Work to be completed:
Output the data word for word. Begin at its first line and end at the line with "Within hybrid DFT".

Saved data entries

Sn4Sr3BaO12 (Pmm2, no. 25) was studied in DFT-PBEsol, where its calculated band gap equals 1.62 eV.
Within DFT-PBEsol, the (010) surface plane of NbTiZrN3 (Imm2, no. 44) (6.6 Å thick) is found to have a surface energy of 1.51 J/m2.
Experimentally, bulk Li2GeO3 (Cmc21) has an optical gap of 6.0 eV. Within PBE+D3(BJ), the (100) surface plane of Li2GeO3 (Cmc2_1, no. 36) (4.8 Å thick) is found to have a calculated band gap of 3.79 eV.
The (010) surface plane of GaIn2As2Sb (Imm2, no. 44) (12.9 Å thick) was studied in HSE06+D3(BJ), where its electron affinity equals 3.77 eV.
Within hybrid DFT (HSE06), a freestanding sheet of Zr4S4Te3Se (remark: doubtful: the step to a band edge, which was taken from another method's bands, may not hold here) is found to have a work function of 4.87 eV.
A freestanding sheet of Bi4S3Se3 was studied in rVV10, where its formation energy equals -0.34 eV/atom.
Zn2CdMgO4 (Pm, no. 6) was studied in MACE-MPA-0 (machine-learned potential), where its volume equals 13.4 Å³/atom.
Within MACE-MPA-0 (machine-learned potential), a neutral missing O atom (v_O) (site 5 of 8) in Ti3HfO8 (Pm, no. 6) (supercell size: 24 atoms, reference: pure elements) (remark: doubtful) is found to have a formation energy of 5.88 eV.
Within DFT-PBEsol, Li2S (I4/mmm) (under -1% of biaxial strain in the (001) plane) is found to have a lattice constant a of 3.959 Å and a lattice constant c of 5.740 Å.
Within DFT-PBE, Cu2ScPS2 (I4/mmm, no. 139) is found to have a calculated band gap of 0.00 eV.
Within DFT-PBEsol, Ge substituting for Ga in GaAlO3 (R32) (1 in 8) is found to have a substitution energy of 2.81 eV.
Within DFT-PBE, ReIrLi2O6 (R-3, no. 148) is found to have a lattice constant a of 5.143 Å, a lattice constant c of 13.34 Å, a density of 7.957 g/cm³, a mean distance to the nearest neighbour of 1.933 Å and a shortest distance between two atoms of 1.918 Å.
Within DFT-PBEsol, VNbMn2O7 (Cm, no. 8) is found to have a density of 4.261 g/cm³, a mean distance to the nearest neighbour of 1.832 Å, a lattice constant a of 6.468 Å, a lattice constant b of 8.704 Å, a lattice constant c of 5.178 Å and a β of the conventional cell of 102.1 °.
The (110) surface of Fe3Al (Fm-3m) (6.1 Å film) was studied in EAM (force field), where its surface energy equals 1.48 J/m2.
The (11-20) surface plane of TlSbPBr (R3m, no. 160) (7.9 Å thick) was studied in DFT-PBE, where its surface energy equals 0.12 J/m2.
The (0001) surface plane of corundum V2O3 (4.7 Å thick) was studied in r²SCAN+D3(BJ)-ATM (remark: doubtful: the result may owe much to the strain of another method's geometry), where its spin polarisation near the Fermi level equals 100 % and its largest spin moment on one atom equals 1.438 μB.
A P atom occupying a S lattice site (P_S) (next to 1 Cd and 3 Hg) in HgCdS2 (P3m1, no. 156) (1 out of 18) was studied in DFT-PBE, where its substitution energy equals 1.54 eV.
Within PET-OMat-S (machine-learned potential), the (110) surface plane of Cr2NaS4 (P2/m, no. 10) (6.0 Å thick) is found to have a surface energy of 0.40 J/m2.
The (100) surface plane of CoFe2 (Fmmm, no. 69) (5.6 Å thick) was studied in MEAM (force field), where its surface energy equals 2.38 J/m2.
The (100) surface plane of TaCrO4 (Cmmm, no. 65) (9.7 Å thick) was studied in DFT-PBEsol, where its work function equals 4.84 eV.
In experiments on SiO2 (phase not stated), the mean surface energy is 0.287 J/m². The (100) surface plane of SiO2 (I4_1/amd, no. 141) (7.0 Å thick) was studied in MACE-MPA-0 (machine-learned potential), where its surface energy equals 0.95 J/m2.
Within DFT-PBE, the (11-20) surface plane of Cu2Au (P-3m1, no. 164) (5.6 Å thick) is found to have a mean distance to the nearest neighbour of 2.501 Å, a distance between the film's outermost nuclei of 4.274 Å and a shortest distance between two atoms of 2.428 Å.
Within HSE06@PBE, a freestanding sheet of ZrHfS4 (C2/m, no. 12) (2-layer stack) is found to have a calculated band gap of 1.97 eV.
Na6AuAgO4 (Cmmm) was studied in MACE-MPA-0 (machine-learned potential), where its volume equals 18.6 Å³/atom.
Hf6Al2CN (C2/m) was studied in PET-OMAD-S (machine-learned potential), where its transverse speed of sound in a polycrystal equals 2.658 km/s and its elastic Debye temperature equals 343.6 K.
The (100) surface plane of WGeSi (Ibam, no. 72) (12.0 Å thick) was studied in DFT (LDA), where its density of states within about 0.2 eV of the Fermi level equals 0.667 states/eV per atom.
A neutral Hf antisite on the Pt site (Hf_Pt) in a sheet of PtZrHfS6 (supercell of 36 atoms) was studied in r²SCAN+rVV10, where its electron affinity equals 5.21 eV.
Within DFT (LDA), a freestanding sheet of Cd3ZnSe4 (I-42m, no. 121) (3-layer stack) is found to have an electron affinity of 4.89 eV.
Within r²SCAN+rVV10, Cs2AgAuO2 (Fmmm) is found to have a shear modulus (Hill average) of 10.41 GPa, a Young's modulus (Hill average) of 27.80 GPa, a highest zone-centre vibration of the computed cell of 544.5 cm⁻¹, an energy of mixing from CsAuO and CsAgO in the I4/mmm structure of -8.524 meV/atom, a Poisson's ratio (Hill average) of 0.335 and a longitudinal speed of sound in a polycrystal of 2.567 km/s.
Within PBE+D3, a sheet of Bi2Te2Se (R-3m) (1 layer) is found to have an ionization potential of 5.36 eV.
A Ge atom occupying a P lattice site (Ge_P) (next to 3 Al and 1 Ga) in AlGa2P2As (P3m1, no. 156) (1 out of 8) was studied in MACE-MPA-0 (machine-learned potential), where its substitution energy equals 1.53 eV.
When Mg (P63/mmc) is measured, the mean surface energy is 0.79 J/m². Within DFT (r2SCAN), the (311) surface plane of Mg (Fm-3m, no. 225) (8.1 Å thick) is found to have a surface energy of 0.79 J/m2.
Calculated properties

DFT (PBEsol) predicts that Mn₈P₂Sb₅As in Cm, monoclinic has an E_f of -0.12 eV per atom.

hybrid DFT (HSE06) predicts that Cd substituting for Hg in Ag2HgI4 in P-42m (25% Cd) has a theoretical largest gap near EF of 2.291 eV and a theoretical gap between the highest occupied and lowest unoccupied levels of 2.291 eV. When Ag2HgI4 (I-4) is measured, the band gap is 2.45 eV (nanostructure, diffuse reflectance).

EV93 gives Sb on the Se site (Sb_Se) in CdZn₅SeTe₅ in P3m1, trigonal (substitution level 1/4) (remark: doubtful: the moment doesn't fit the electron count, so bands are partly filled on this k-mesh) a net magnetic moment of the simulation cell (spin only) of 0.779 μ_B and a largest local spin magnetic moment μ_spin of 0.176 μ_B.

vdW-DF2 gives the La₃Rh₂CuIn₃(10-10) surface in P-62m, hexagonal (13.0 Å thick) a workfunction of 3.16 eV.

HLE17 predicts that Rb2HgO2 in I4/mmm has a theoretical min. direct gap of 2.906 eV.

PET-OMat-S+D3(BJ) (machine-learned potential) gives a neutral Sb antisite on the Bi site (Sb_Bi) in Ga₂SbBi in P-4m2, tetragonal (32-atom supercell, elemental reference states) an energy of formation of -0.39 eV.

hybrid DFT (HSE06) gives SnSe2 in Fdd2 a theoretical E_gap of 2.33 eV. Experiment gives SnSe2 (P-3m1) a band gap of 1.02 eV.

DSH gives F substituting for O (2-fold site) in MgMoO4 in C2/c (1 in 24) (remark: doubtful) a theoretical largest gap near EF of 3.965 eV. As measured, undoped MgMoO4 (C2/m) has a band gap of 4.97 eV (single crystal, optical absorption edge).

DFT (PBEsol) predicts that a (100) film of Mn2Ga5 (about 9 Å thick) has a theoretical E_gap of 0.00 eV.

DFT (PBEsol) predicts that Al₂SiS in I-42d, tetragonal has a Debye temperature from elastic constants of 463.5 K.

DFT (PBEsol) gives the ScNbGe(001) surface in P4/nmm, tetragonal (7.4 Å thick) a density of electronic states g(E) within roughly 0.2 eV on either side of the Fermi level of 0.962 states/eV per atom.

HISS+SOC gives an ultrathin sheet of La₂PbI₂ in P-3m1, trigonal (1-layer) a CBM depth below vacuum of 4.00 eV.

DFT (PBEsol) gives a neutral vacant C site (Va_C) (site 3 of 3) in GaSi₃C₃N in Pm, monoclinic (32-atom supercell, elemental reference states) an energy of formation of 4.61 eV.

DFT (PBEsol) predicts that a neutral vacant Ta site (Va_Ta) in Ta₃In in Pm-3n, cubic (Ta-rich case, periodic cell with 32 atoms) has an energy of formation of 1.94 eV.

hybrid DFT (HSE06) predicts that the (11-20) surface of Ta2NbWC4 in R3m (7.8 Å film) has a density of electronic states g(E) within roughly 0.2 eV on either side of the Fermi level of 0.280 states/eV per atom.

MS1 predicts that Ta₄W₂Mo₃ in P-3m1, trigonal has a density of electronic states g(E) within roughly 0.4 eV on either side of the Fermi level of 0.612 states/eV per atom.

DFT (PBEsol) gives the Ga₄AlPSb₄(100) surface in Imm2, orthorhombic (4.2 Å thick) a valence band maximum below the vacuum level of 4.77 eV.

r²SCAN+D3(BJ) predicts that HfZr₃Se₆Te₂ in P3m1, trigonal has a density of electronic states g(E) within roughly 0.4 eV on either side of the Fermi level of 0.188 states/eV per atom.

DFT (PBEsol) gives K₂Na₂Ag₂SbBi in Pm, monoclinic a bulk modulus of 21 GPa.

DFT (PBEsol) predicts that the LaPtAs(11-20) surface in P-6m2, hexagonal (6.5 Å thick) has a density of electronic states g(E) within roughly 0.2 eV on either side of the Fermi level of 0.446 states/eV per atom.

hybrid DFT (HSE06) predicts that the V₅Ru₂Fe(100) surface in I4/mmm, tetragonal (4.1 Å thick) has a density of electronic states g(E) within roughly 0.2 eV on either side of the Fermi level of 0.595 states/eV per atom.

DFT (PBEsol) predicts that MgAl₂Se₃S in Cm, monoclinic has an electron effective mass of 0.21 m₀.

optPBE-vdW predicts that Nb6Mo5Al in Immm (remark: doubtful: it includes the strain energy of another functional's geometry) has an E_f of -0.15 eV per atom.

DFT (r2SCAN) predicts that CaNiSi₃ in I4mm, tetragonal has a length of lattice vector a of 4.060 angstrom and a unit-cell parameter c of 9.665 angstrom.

Task answer:
Sn4Sr3BaO12 (Pmm2, no. 25) was studied in DFT-PBEsol, where its calculated band gap equals 1.62 eV.
Within DFT-PBEsol, the (010) surface plane of NbTiZrN3 (Imm2, no. 44) (6.6 Å thick) is found to have a surface energy of 1.51 J/m2.
Experimentally, bulk Li2GeO3 (Cmc21) has an optical gap of 6.0 eV. Within PBE+D3(BJ), the (100) surface plane of Li2GeO3 (Cmc2_1, no. 36) (4.8 Å thick) is found to have a calculated band gap of 3.79 eV.
The (010) surface plane of GaIn2As2Sb (Imm2, no. 44) (12.9 Å thick) was studied in HSE06+D3(BJ), where its electron affinity equals 3.77 eV.
Within hybrid DFT (HSE06), a freestanding sheet of Zr4S4Te3Se (remark: doubtful: the step to a band edge, which was taken from another method's bands, may not hold here) is found to have a work function of 4.87 eV.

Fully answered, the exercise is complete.